For languages that don’t have a garbage collector, you need to explicitly allocate and free memory space. This can quickly become tedious and challenging when it involves large codebases.
Thankfully, memory management is handled by the Rust compiler using the ownership model. A Rust compiler will automatically insert a drop statement to free the memory. It uses the ownership model to decide where to free memory; when the owner goes out of scope, the memory is freed.
fn main(){ { let x =5; // x is dropped here since it goes out of the scope } }
The stack and heap are both memory storage segments that are available for your code to use at runtime. For most programming languages, developers are not typically concerned about how memory allocation goes on the stack and heap. However, because Rust is a system programming language, how values are stored (in the stack or heap) is essential to how the language behaves.
Here’s an example of how memory is stored in a stack: let’s think of a stack of books on a table. These books are arranged in a way that the last book is placed on top of the stack and the first book is at the bottom. Ideally, we wouldn’t want to slide the bottom book out from under the stack, it would be easier to pick a book on top of to read.

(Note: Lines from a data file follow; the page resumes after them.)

one N atom replacing one O atom in a-InGaZnO4 at a reduced density of 5.24 g/cm³ (O site originally coordinated by Ga (1.82 Å) and two In (2.15 and 2.19 Å)) was studied in HSE06 (remark: a learned potential made the glass; not checked against measurements, and a related check on crystals missed; one site in one model), where its incorporation energy of ½N2 into the O vacancy (initial charge 0, final charge -1, Fermi energy at the CBM, negative if exothermic) equals 0.52 eV and its incorporation energy of ½N2 into the O vacancy (initial charge +2, final charge -1, Fermi energy at the CBM, negative if exothermic) equals -0.39 eV.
We ran TASK on a substitutional Pd impurity at the Ge site in A15 Cr3Ge (with 25% palladium) and found that its density of states within about 0.4 eV of the Fermi level is 0.757 states/eV per atom.

We ran SevenNet-l3i5+D3(BJ) (machine-learned potential) on a neutral vacant In site (next to 1 As and 3 Sb) in In3Al4AsSb6 (R3m) (42-atom host supercell, chemical potentials taken from the elemental phases) and found that its formation energy is 0.74 eV.

When N substituting for O (site 4 of 4) in SrPbHf2O6 (Amm2) (1 in 18) is calculated with GW (G₀W₀@r2SCAN), the calculated gap between filled and empty levels is 2.155 eV.

When a neutral Pu vacancy in PuOsB4 (Cmmm) (24-atom cell, from the pure elements) is calculated with r2SCAN meta-GGA (remark: not the ground state; doubtful: it includes the strain energy of another functional's geometry), the formation energy is 4.63 eV.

Computed values

LiGaSn2O6 (Pnn2) by r2SCAN+rVV10 => net magnetization 0.00 μB/atom
Ge2B2O5 (C2/c) by DFT-HSE06 => net magnetization 0.00 μB/atom
PbAl2O4 (No. 33) by DFT-r2SCAN => net magnetization 0.00 μB/atom
W7S22 (No. 1) by r2SCAN+rVV10 => net magnetization 0.00 μB/atom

Crystal, Space group, Case, Method, Remark, Result
BaS3, Aea2, +2.4% uniaxial strain along [010], DFT-PBEsol, -, "strain energy 1.524 meV atom⁻¹; σ (uniaxial, tension positive) 0.781 GPa"
ordered InTe0.25Se0.5S0.25, Cm, -, rVV10, -, lowest Γ-point phonon frequency excluding acoustic modes (imaginary reported as negative) 37.02 cm-1
CsRb2InBr3Cl, Pm, -, SCAN+rVV10, -, mixing energy relative to CsRb2InBr4 and CsRb2InCl4 in the P2/m structure 4.698 meV atom⁻¹
ZrPtO4, I41md, on the lattice of TiPtO4, DFT (r2SCAN), without LO-TO splitting, ω_max(Γ) 900 cm-1
ordered Ga0.75Al0.25Sb0.25As0.75, Pmm2, -, hybrid DFT (HSE06), -, formation energy from the elements -0.41 eV per atom
Co2NbSi2, Fmmm, -, DFT-PBEsol, doubtful: it relaxed to a cell whose proportions differ from the given one's by over 8%, average volume per atom 12.5 Å³/atom
Li3MoO3F3, R3, -, DFT (r2SCAN), -, lowest Γ-point phonon frequency excluding acoustic modes (imaginary reported as negative) 162.5 cm-1; one-third of the trace of the high-frequency dielectric tensor 2.846; orientationally averaged refractive index in the long-wavelength limit 1.687; optical anisotropy Δn (n_e − n_o) -0.135
NbCoRuSi2, I-4m2, -, DFT (r2SCAN), -, lowest Γ-point phonon frequency excluding acoustic modes (imaginary reported as negative) 95.75 cm-1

DFT results

| compound | symmetry | system | theory | cubic forces at classical thermal displacements percent of harmonic | four phonon percent of heat carrying phonons scattering | tunnelling percent of conductivity |
|---|---|---|---|---|---|---|
| Zn2CrV3O8 | R-3 | at 600 K | r2SCAN+U | 23 | 7 | 5 |
| GeSiO4 | P3121 | at 300 K | r²SCAN | 14 | 25 | 6 |
| Ba₂ZnSi₂S₇ | C2/c | 300 K | r2SCAN+rVV10 | 18 | 6 | 8 |
| Ti₂VO₄ | Fdd2 | 300 K | r2SCAN+U | 17 | 3 | 4 |
| SrCaCoN₂ | C2/m | 300 K | r²SCAN | 21 | 6 | 3 |
| AuOCl | R3̄ | 300 K | r²SCAN | 15 | 9 | 5 |
| CaTiSiO5 | C2/c | at 300 K | r²SCAN | 14 | 14 | 23 |
| Ca2RhZrO6 | P21/c | at 300 K | r²SCAN | 16 | 7 | 9 |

Computed values

r2SCAN meta-GGA run on ScCu₂O₄ (C2/c, monoclinic) finished: unit-cell parameter b = 9.354 Å
r2SCAN meta-GGA run on RuCo5Ni (R3m), (11-20) surface, 3.8 Å film finished: magnetization M = 1.70 μ_B/atom
PET-OMat-S (machine-learned potential) run on černýite (Cu₂CdSnS₄), Pt at the Sn position, 1/5 substitution finished: ΔE_sub = 1.77 eV
r²SCAN+rVV10 run on K4NaAt5 (R-3m), (11-20) surface, 5.0 Å film finished: CBM depth below vacuum = 1.90 eV
DFT-LDA run on TiMoAlN (P3̄m1, trigonal) finished: average DOS within approximately ±0.4 eV of the Fermi level = 0.615 states/eV per atom
HSE06 hybrid DFT run on YIr4Ga6 (I-42m), (001) surface, 9.2 Å film finished: average DOS within approximately ±0.2 eV of the Fermi level = 0.411 states/eV per atom
HSE06 hybrid DFT run on BaCaNi₄Ge₂(112̄0) slab (P6̄m2, hexagonal), 10.2 Å thick (remark: doubtful) finished: average DOS within approximately ±0.2 eV of the Fermi level = 0.472 states/eV per atom
MS-B86bl run on Pd₃Au (I4/mmm, tetragonal), neutral Au antisite on the Pd site (site 2 of 2), 32-atom supercell finished: average DOS within approximately ±0.4 eV of the Fermi level = 1.386 states/eV per atom
PET-OMat-S (machine-learned potential) run on Ir4Cu3Pd (C222) finished: enthalpy of formation = 0.13 eV atom⁻¹
WC run on Rb2KVOF5 (I4mm), Ba substituting for Rb, 1 in 6 finished: total spin moment per cell = 4 Bohr magnetons, largest single-site spin moment (m_max) = 0.977 Bohr magnetons
WC run on MgNi₂Pd₂Ag₄ (Immm, orthorhombic) (remark: doubtful: it includes the strain energy of another functional's geometry) finished: alloy formation enthalpy from the I4/mmm parent compounds MgPd₄Ag₄ and MgNi₄Ag₄ = 16.53 meV/atom
r2SCAN meta-GGA run on Mg₅Pd₄Ni (P4/mmm, tetragonal) (remark: doubtful) finished: average DOS within approximately ±0.2 eV of the Fermi level = 0.312 states/eV per atom
HSE06 hybrid DFT run on Ir₄Ni(100) slab (I4/m, tetragonal), 11.9 Å thick finished: work function = 5.02 eV
PET-MAD-S 1.6 (machine-learned potential) run on La₃Au₂Si₄ (C2/m, monoclinic) finished: K0 = 78 GPa
HSE06 hybrid DFT run on NaCuF3 (Pnma), (001) surface, 5.4 Å film finished: computed band-gap energy = 4.24 eV
DFT-LDA run on Ta₂NbO₆ (P4₂/mnm, tetragonal) finished: average DOS within approximately ±0.4 eV of the Fermi level = 0.305 states/eV per atom
rev-vdW-DF2 run on ScAg8Zn2, (110) film, about 8 Å thick (on the ordered crystal's own axes), with Cd for the outermost Ag finished: computed band-gap energy = 0.00 eV
r2SCAN meta-GGA run on MgTaPd6 (P4/mmm), Cu substituting for Mg, 1 in 4 finished: average DOS within approximately ±0.4 eV of the Fermi level = 0.527 states/eV per atom
rVV10 run on Nb₂W₂S₅Te₃ (P3m1, trigonal), vanadium at the Nb position (site 2 of 2), 1/6 substitution finished: average DOS within approximately ±0.4 eV of the Fermi level = 0.424 states/eV per atom, largest single-site spin moment (m_max) = 1.030 Bohr magnetons
r2SCAN meta-GGA run on IrCo₂Pt(112̄0) slab (R3̄m, rhombohedral), 7.9 Å thick finished: average DOS within approximately ±0.2 eV of the Fermi level = 0.763 states/eV per atom, spin polarization ratio near the Fermi energy = -52.96 %, largest single-site spin moment (m_max) = 2.216 Bohr magnetons
MS1 run on MgMnCr₄Se₈ (F4̄3m, cubic) finished: largest single-site spin moment (m_max) = 4.371 Bohr magnetons
rVV10 run on ScBr₂I (C2/m, monoclinic) finished: computed smallest valence-to-conduction band gap at the same k-point = 2.432 eV
r2SCAN meta-GGA run on MgCu6O8 (Fm-3m) finished: average DOS within approximately ±0.4 eV of the Fermi level = 0.438 states/eV per atom
r²SCAN+SOC run on NbPd₁₄Au (P4/mmm, tetragonal), neutral Pd vacancy (site 2 of 5), 32-atom supercell, elemental reference states finished: formation enthalpy = 1.19 eV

Calculated properties

transition-state theory on HSE06-D3(BJ)//r2SCAN+rVV10 run on SiO₂(101) surface in the α-cristobalite phase with a silanol number of 4.9 OH/nm² (single silanols), etch step (*O)3SiF + COF2(g) → (*O)2SiF2 + *OCOF (COF2 breaking the Si-O back bond), A_cell = 1.63 nm² (remark: r2SCAN+rVV10 missed its lab check on barriers) finished: log10(r/s⁻¹) for barrier crossing per vacant site from the gas at 1 Torr and 25 °C = -28.5, log10(r/s⁻¹) for barrier crossing per vacant site from the gas at 1 Torr and 250 °C = -16.0, log10(r/s⁻¹) for barrier crossing per vacant site from the gas at 1 Torr and 600 °C = -9.1, log10(k/s⁻¹) for barrier crossing from the adsorbed state at 25 °C = -23.9, log10(k/s⁻¹) for barrier crossing from the adsorbed state at 250 °C = -8.8, log10(k/s⁻¹) for barrier crossing from the adsorbed state at 600 °C = -0.7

Within MACE-MPA-0+D3(BJ) (machine-learned potential), InGa3Se2S2 (space group P3m1) is found to have a G_VRH of 22.64 GPa, a Young's modulus (Voigt–Reuss–Hill average) of 56.19 GPa, an elastic tensor component C11 of 85.41 GPa, an elastic tensor component C12 of 26.30 GPa, an elastic tensor component C13 of 10.46 GPa and an elastic tensor component C33 of 65.82 GPa.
First-principles data

| Formula | Space group | Case | Method | Remark | ΔHf [eV/atom] | measured |
|---|---|---|---|---|---|---|
| rhombohedral calcium gallium arsenide (CaGa2As2) | R-3m | - | PW91 | doubtful: it includes the strain energy of another functional's geometry | -0.65 | - |
| monoclinic Mg2Zn2STe3 | Cm | - | DFT (PBEsol) | - | -0.69 | - |
| rhombohedral scandium gallium oxide (Sc5Ga3O12) | R3 | - | r2SCAN meta-GGA | - | -3.14 | - |
| Hf2Nb3WN6 | P3m1 | - | DFT (PBEsol) | doubtful: it includes the strain energy of another functional's geometry | -1.34 | - |
| monoclinic In4GaAs2Sb3 | Cm | - | r2SCAN+rVV10 | doubtful: it includes the strain energy of another functional's geometry | -0.25 | - |
| tetragonal potassium bismuth fluoride (KBiF6) | P42/mcm | - | DFT (PBEsol) | - | -2.22 | - |
| Al2In2AsSb3 | Amm2 | - | PET-OMAD-S (machine-learned potential) | - | -0.13 | - |
| rock salt SrS | Fm-3m | - | DFT (PBEsol) | doubtful: it includes the strain energy of another functional's geometry | -2.21 | formation enthalpy -472.4 kJ/mol (298 K) |
| orthorhombic tantalum molybdenum selenide (TaMoSe4) | Pmmn | sheet, 1 monolayer | PBE+D3(BJ) | - | -0.61 | - |
| monoclinic indium gallium selenide (In2GaSe3) | Cm | - | PBE+D3(BJ) | - | -0.49 | - |
| monoclinic Hf3Zr2S9Se | Cm | sheet, 1 monolayer | PET-OMat-S+D3(BJ) (machine-learned potential) | - | -1.56 | - |
| Zr2NiPtGe2 | P-4m2 | - | DFT (PBEsol) | - | -0.92 | - |
| monoclinic Bi2Sb2S3Te3 | Cm | sheet, 1 monolayer | SCAN | doubtful: it includes the strain energy of another functional's geometry | -0.15 | - |
| cubic strontium zirconium titanium oxide (Sr2ZrTiO6) | Fm-3m | - | SevenNet-l3i5 (machine-learned potential) | - | -3.17 | - |
| orthorhombic iridium nickel germanide (IrNiGe2) | Pmn21 | - | DFT (PBE) | - | -0.33 | - |
| monoclinic W2Mo2Se7Te | Pm | - | PBE+D3(BJ) | - | -0.56 | - |
| ZrSi2-type HfSi2 | - | - | BLYP | doubtful: it includes the strain energy of another functional's geometry | -0.27 | - |
| sulvanite-type Cu3TaS4 | P-43m | - | DFT (PBE) | - | -0.62 | - |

This is exactly how memory is stored in the stack; it uses the last in, first out method. Here, it stores values in the order it gets them but removes them in the opposite order. It’s also important to note that all data stored in the stack have a known size at compile time.
Memory allocation in the heap is different from how memory is allocated in the stack. Think of going to buy a shirt for a friend. You don’t know the exact size shirt your friend wears, but seeing him frequently, you think he might be a medium or large. While you aren’t completely sure, you buy the large because he will still be able to physically fit into it, even if he’s a medium. This is how memory allocation in the heap works. When you have a value (your friend) for which you don’t know the exact amount of memory it will require (size of t-shirt), you request for a specific amount of space for the value. The allocator finds a spot in the heap that is big enough and marks that spot as in use. This is an important difference between the stack and the heap: we don’t need to know the exact size of the value being stored in the heap.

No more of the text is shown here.